We wanted to just have word of mouth and for people to understand it’s not being pretentious, it is just what it is. We literally just brought a bar that we would love to be at if we were in it. We have a large collection of brown spirits, we have a beautiful selection of really rare whiskies.

We have a very big focus on food. We just sent our chef for two and a half weeks on our expenses to America, to LA, San Diego, New Orleans, Boston, New York, and his job was to eat in the top places, and he came back and did a two hour presentation. It was for him to really understand what American food is. He went to Dallas and Austin to really understand what the American BBQ is, and then he spent two months working on the new menu which we just launched, based on that expertise.

It’s a really simple room: it’s a 65 seater, two stations averaging over three hundred cocktails a night with two bartenders. Over 90 per cent of everything we serve is cocktails, which is very surprising — I do one vodka lime and soda a week maybe. Maybe three glasses of white wine in a night.

When 28 opened, people were sceptical — people didn’t think  Singapore was ready for this. It came about, it was really successful, and it grew into what now I feel really proud of. Straight away when I joined you could sense that lots of young bartenders were coming into 28 and trying it to see what we do — coming on Mondays and Tuesdays to talk. And we’re almost three years old and we really are the community builder. We’re building up young managers, local kids. They’re running the show, and the community sees it, and they’re like — this is a local story, these kids three years ago they were in Clarke Quay and they joined 28 and now they’re bar manager and restaurant manager, and all the articles are written about them.

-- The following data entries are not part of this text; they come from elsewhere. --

Q: What does r2SCAN+U give for beta-CrPO₄ (Cmcm) (at T = 600 K)?
A: The phonon thermal conductivity in the a direction inside one 100 nm grain is 12 W/(m·K), the κ_L along b in a single 100 nm grain is 8.4 W/(m·K) and the c-axis lattice thermal conductivity of a single 100 nm grain is 9.5 W/(m·K).

Q: What does DFT-HSE06 give for NbTiO₄ (P2₁/c)?
A: The high-frequency dielectric constant is 5.93, the refractive index is 2.44, the birefringence is 0.322, the optical reflectivity at photon energies below E_g is 0.175 and the electronic polarisability is 10.2 Å³ per formula unit.

Task: estimate the r2SCAN+U and HSE06 result for FeNaF₃ (Cmcm).
Answer: high-frequency dielectric constant 2.17, ionic contribution to the dielectric constant 5.28, refractive index 1.47, birefringence 0.041, optical reflectivity at photon energies below E_g 0.037 and electronic polarisability 3.93 Å³ per formula unit

Task: estimate the DFT-r2SCAN result for Tm₄Na₅Si₄O₁₆F (I4̄).
Answer: rms displacement of O along c at 298 K 0.087 Å, rms vibrational amplitude of oxygen in a direction perpendicular to c at 298 K 0.085 Å, rms displacement of F along c at 298 K 0.108 Å and rms vibrational amplitude of fluorine in a direction perpendicular to c at 298 K 0.092 Å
First-principles data

monoclinic NbV2Mo3Si2 [No. 5] / PET-MAD-S 1.6 (machine-learned potential) / V3Mo3Si2–Nb3Mo3Si2 mixing energy (R32 endmembers as reference): 26.78 meV atom⁻¹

{"formula": "Hf4C2BiSb", "sg": "P-6m2", "xc": "r²SCAN", "width of hyperbolic range [eV]": 0.00, "mean interband ε2 from 800 to 2500 nm": 29}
Computed values

tetragonal CuGaRbN₂ [P-4m2], +3% uniaxial strain along [001]
functional: PET-OMat-S (machine-learned potential)
volume: 18.1 Å³/atom

HfSiC2 [P3m1], on the lattice of TiSiC2
functional: DFT-PBE
mean distance to the nearest neighbour: 1.926 Å
mean distance from the Hf site to its 4 nearest neighbours: 2.057 Å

{"formula": "trigonal N3ScZr2", "sg": "P-3m1, No. 164", "xc": "r2SCAN+SOC", "density of states within about 0.2 eV of the Fermi energy [states/eV per atom]": 0.258}
{"formula": "(001)-oriented cubic Ga12Mg surface", "sg": "Im-3, No. 204", "case": "slab thickness = 3.9 Å", "xc": "mTASK", "remark": "doubtful", "density of states within about 0.2 eV of the Fermi energy [states/eV per atom]": 0.395}
{"formula": "Ti4CoCu3", "sg": "I4mm", "case": "(100) surface, 10.7 Å film", "xc": "GGA-PBEsol", "density of states within about 0.2 eV of the Fermi energy [states/eV per atom]": 0.864}
{"formula": "Mg3In2Ga", "case": "(010) film, about 14 Å thick ({110} on the underlying tetragonal axes), with Pb for the outermost Ga", "xc": "HISS", "remark": "doubtful", "density of states within about 0.2 eV of the Fermi energy [states/eV per atom]": 0.387}
{"formula": "(10-10)-oriented hexagonal CoFeSi surface", "sg": "P-62m, No. 189", "case": "slab thickness = 10.1 Å", "xc": "HISS", "remark": "doubtful: the run may have ended in a false, metastable or unconverged electronic or spin state", "density of states within about 0.2 eV of the Fermi energy [states/eV per atom]": 0.133, "spin polarization ratio near the Fermi energy [%]": 94.72, "maximum spin magnetic moment on a single atom [Bohr magnetons]": 3.112}
{"formula": "(001)-oriented monoclinic Cu6MnPt2 surface", "sg": "C2/m, No. 12", "case": "slab thickness = 11.1 Å", "xc": "GGA-PBEsol", "remark": "not the ground state", "density of states within about 0.2 eV of the Fermi energy [states/eV per atom]": 0.401, "spin polarization ratio near the Fermi energy [%]": 1.84, "maximum spin magnetic moment on a single atom [Bohr magnetons]": 3.555}
{"formula": "Ni2TlSe2", "sg": "I4/mmm", "case": "(101) surface, 11.0 Å film", "xc": "GGA-PBEsol", "density of states within about 0.2 eV of the Fermi energy [states/eV per atom]": 0.859}
{"formula": "Sc3RhGa3Si2", "sg": "P-62m", "case": "(10-10) surface, 22.6 Å film", "xc": "GGA-PBEsol", "density of states within about 0.2 eV of the Fermi energy [states/eV per atom]": 0.357}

Calculated properties

Crystal; Space group; Functional; Remark; Onset of direct absorption at 1 per μm [eV]; Calculated onset above band gap [eV]; Onset of direct absorption at 10 per μm [eV]; Direct absorption at 589 nm [per μm]; Efficiency of an ideal solar cell 0.5 μm thick by direct absorption [%]
matteuccite (NaHSO₄·H₂O); -; r²SCAN shifted to the HSE06 gap; -; 8.25; 0.79; 9.59; 0.00; 0.0
SrB₂S₄; I4/m; r²SCAN shifted to the HSE06 gap; -; 4.01; 0.21; 4.56; 0.00; 0.1
TlHg₃Cl₇; C2/m; r²SCAN+rVV10 shifted to the HSE06 gap; -; 3.94; 0.75; 4.38; 0.00; 0.1
Pb₂GeBr₆; P-31m; r²SCAN+rVV10 shifted to the HSE06 gap; -; 3.43; 0.47; 4.03; 0.00; 2.2
YP5O14; P1; r²SCAN shifted to the HSE06 gap; -; 8.07; 0.62; 8.69; 0.00; 0.0
LiPmS2; R-3m; r²SCAN shifted to the HSE06 gap; 4f levels left out; 3.58; 0.93; 3.64; 0.00; 0.7
RbScS₂; R-3m; r²SCAN shifted to the HSE06 gap; -; 3.68; 0.88; 3.75; 0.00; 0.4
PbV2O6; Pnma; r²SCAN shifted to the HSE06 gap; -; 3.50; 0.13; 3.60; 0.00; 1.3
Cs₃IBr₂; P-3m1; r²SCAN shifted to the HSE06 gap+SOC; -; 4.86; 0.18; 5.61; 0.00; 0.0
KMnCrCl₆; P-31c; r²SCAN+U+rVV10 shifted to the HSE06 gap; -; 3.43; 0.07; 5.07; 0.00; 1.0
RhIr(BO₃)₂; R-3; r²SCAN shifted to the HSE06 gap; -; 3.04; 0.03; 3.12; 0.00; 4.1
C₁₁H₁₃NO; P2₁; r²SCAN+rVV10 shifted to the HSE06 gap; -; 4.31; 0.12; 4.32; 0.00; 0.0
K₂U₂MoO₁₀; P2₁/c; r²SCAN shifted to the HSE06 gap+SOC; -; 3.27; 0.05; 3.92; 0.00; 2.0
C₃₀H₃₆N₂O₂; P-1; r²SCAN+rVV10 shifted to the HSE06 gap; -; 3.44; 0.13; 3.48; 0.00; 1.4
trigonal Na₄UO₂(CO₃)₃; -; r²SCAN shifted to the HSE06 gap; -; 4.27; 0.00; 4.95; 0.00; 0.0
Sn₂(PO₄)₂(SO₄); Cc; r²SCAN shifted to the HSE06 gap; -; 6.08; 0.79; 6.64; 0.00; 0.0
La₂MoSiO₈; P2₁/c; r²SCAN shifted to the HSE06 gap; -; 4.35; 0.19; 5.25; 0.00; 0.0
AgMgRhF₆; P-31c; r²SCAN shifted to the HSE06 gap; -; 4.02; 0.08; 4.06; 0.00; 0.0
CrSb(SeO3)4; P21/c; r²SCAN+U shifted to the HSE06 gap; -; 4.35; 0.39; 5.53; 0.00; 0.0
C₁₅H₁₂BF₄N₃O; P-1; r²SCAN+rVV10 shifted to the HSE06 gap; -; 2.80; 0.07; 3.00; 0.00; 6.8
Cs3BO3; Pbam; r²SCAN shifted to the HSE06 gap; -; 4.59; 0.56; 5.37; 0.00; 0.0
Hg₂SnF₈; C2/m; r²SCAN shifted to the HSE06 gap; -; 4.05; 0.67; 5.37; 0.00; 0.1
NaMnPuCl₆; P-31c; r²SCAN+U+rVV10 shifted to the HSE06 gap; -; 5.18; 1.58; 6.11; 0.00; 0.1
Na₄CaGe₂Se₆; C2; r²SCAN+rVV10 shifted to the HSE06 gap; -; 2.83; 0.02; 3.30; 0.00; 6.5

Computed values

Calculations on a neutral O interstitial in Fe4RhPt [F-43m] (24-atom cell, from the pure elements) with DFT (PBEsol) yield a formation energy of 0.94 eV.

Every last Monday of the month we do the bartenders allowance, $280 on the wood with a knife sticking it, and we invite the first ten bartenders who submit cocktails to go compete. Every last Monday of the month the whole community comes through and has fun, and the winner gets 280 bucks, a couple of bar tools, a couple bottles of booze. It’s a bartenders allowance.

On being nominated for international bartender of the year:

It’s amazing, a huge honour. This is my third year in a row so I’m going to be sweating through my shirt for the third time which is not the fun part, but it’s a luxury worry I guess. I’m flattered, it’s amazing.

There’s another 2000 bartenders who deserve exactly the same, but either no-one knows about them because they’re working in a small little town in Peru somewhere, or they’re not interested in doing any PR or anything like that.